Verizon really does have the fastest 5G in the world, or at least it is allowed to make that claim through its advertising, according to an advertising standards ruling this week.
Arch-rival AT&T complained about the “Fastest 5G in the World” claim made by Verizon in advertising to promote its 5G Ultra Wideband service. The telco put its case to the National Advertising Division (NAD) of BBB National Programs, a service designed to ensure truthfulness in advertising across the US by offering independent self-regulation and dispute resolution services. The NAD came down on the side of Verizon though.
Interestingly, AT&T did not dispute Verizon’s speed claims as such, nor that Verizon was unclear in its messaging that the ‘fastest in the world’ slogan referred only to its 5G Ultra Wideband service. The NAD’s investigation centred more on the availability of that UWB offer.

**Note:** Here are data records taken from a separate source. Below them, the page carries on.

Relaxed structures: Sn3CGe2

One point defect at a time was put into Sn3CGe2: Ge-on-C antisite; Sn vacancy (next to 1 C); Ge interstitial. The perfect cell has 24 atoms. Its lattice was held, and the atoms relaxed.

A neutral Ge-on-C antisite in Sn3CGe2 (P3m1), 24-atom cell, relaxed in PBEsol:
{"group": "P3m1", "cell": {"a": 8.124, "c": 10.139}, "sites": [["C", "3d", 0.3414, 0.1707, 0.2509], ["Ge", "1a", 0, 0, 0.5545], ["Ge", "1b", "1/3", "2/3", 0.2541], ["Ge", "1c", "2/3", "1/3", 0.937], ["Ge", "3d", 0.1611, 0.3222, 0.9204], ["Ge", "3d", 0.5044, 0.0088, 0.5728], ["Sn", "1a", 0, 0, 0.2975], ["Sn", "1b", "1/3", "2/3", 0.9999], ["Sn", "1c", "2/3", "1/3", 0.6857], ["Sn", "3d", 0.1636, 0.3271, 0.6635], ["Sn", "3d", 0.3328, 0.1664, 0.0353], ["Sn", "3d", 0.5184, 0.0368, 0.3142]]}

A neutral Ge interstitial in Sn3CGe2 (P3m1), 24-atom cell, relaxed in PBEsol:
25
Lattice="4.0618 -7.0352 0 -8.1235 0 0 0 0 -10.1387" pbc="T T T"
Ge -4.033 -2.316 -9.353
Ge -2.023 -5.846 -9.308
Ge 2.096 -5.818 -9.344
Ge 0.06 -2.292 -9.344
Sn -4.793 -2.755 -6.881
Sn 1.855 -6.154 -6.746
Sn -2.009 -5.837 -6.701
Sn -0.351 -2.333 -6.746
Ge -2.724 -1.56 -5.899
Ge 0.037 -4.656 -5.659
Ge -4.192 -5.015 -5.552
Ge -6.45 -1.104 -5.552
Ge -0.293 -0.156 -4.012
Sn -2.471 -1.414 -3.268
Sn 0.101 -4.619 -2.995
Sn -3.873 -4.444 -2.92
Sn -5.796 -1.113 -2.92
C -6.014 -3.46 -2.456
C 0.104 -6.986 -2.419
C -3.424 -6.655 -2.376
C -1.947 -3.434 -2.419
Sn -4.011 -6.993 -0.328
Sn -6.042 -3.476 -0.278
Sn 0.05 -6.97 -0.225
Sn -1.96 -3.488 -0.225

Relaxed crystal structures

BeSiS3 (C2221), relaxed in r2SCAN+rVV10:
{"group": "C222_1", "cell": {"a": 14.167, "b": 5.118, "c": 4.957}, "sites": [["Be", "4a", 0.7515, 0, 0], ["Si", "4a", 0.0829, 0, 0], ["S", "4b", 0, 0.7499, 0.25], ["S", "8c", 0.1674, 0.2507, 0.244]]}

BeSiS3 (C2221), relaxed in rev-vdW-DF2:
{"group": "C222_1", "cell": {"a": 14.266, "b": 5.089, "c": 4.941}, "sites": [["Be", "4a", 0.7515, 0, 0], ["Si", "4a", 0.0832, 0, 0], ["S", "4b", 0, 0.7442, 0.25], ["S", "8c", 0.1674, 0.2542, 0.2483]]}

AlSiS3 (R-3), relaxed in r2SCAN+rVV10:
{"group": "R-3", "cell": {"a": 5.939, "c": 18.883}, "sites": [["Al", "6c", 0, 0, 0.3337], ["Si", "6c", 0, 0, 0.0585], ["S", "18f", 0.3534, 0.0012, 0.0811]]}

GaAlS3 (Cm), relaxed in r2SCAN+rVV10:
{"group": "Cm", "cell": {"a": 12.263, "b": 3.658, "c": 5.288, "beta": 115.61}, "sites": [["Al", "2a", 0.337, 0, 0.337], ["Ga", "2a", 0.6544, 0, 0.6545], ["S", "2a", 0.4947, 0, 0.2476], ["S", "2a", 0.8302, 0, 0.5904], ["S", "2a", 0.1625, 0, 0.9305]]}

AlBS3 (Cc), relaxed in r2SCAN+rVV10:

“In this proceeding, NAD considered whether consumers’ ability to connect to Verizon’s 5G Ultra Wideband 0.5% of the time rendered the comparative speed claim of so little consumer relevance as to warrant precluding Verizon from making the claim,” it said, in a statement.
Or to put it another way, with both availability and usage of the 5G UWB network being so low, NAD questioned whether it was perhaps inappropriate for Verizon to trumpet its speed prowess.
However, NAD decided that in the context of its time – the investigation related to advertising and 5G usage from October last year, and six months is a long time when you’re talking about the rollout of a new generation of mobile technology – Verizon’s ads were valid. It cited an OpenSignal report as proof that by October last year customers with 5G phones in parts of 55 cities could connect to Verizon’s mmWave service and therefore by definition access the fastest 5G in the world.
The fact that customers only accessed the UWB network 0.5% of the time must be considered against overall 5G usage, and back in October 5G smartphone owners still spent the vast majority of their time connected to older technology; overall 5G usage was only 21.4%, the NAD said.
As such, it dismissed the idea that Verizon’s fastest in the world claim was invalid due to low usage. Further, it noted that Verizon did a good job of making it clear in the disputed advertising that the claim referred only to its UWB network and that that network had limited availability.
The NAD threw AT&T a bone regarding its concern that the launch of Verizon’s 5G low-band service – not the fastest in the world – could cause confusion, with customers having difficulty distinguishing between the two types of network. However, it merely advised Verizon to tread carefully with future advertising and make it clear that only the UWB infrastructure is the fastest in the world.
“[Verizon is] pleased that NAD found the claim Verizon 5G Ultra Wideband is the ‘Fastest 5G in the World’ to be truthful and accurate,” Verizon said in a statement shared by the NAD.
But to be fair, that statement is itself not wholly accurate. The NAD did not investigate Verizon’s actual speed claims and who knows, there may be some Koreans with something to say about that.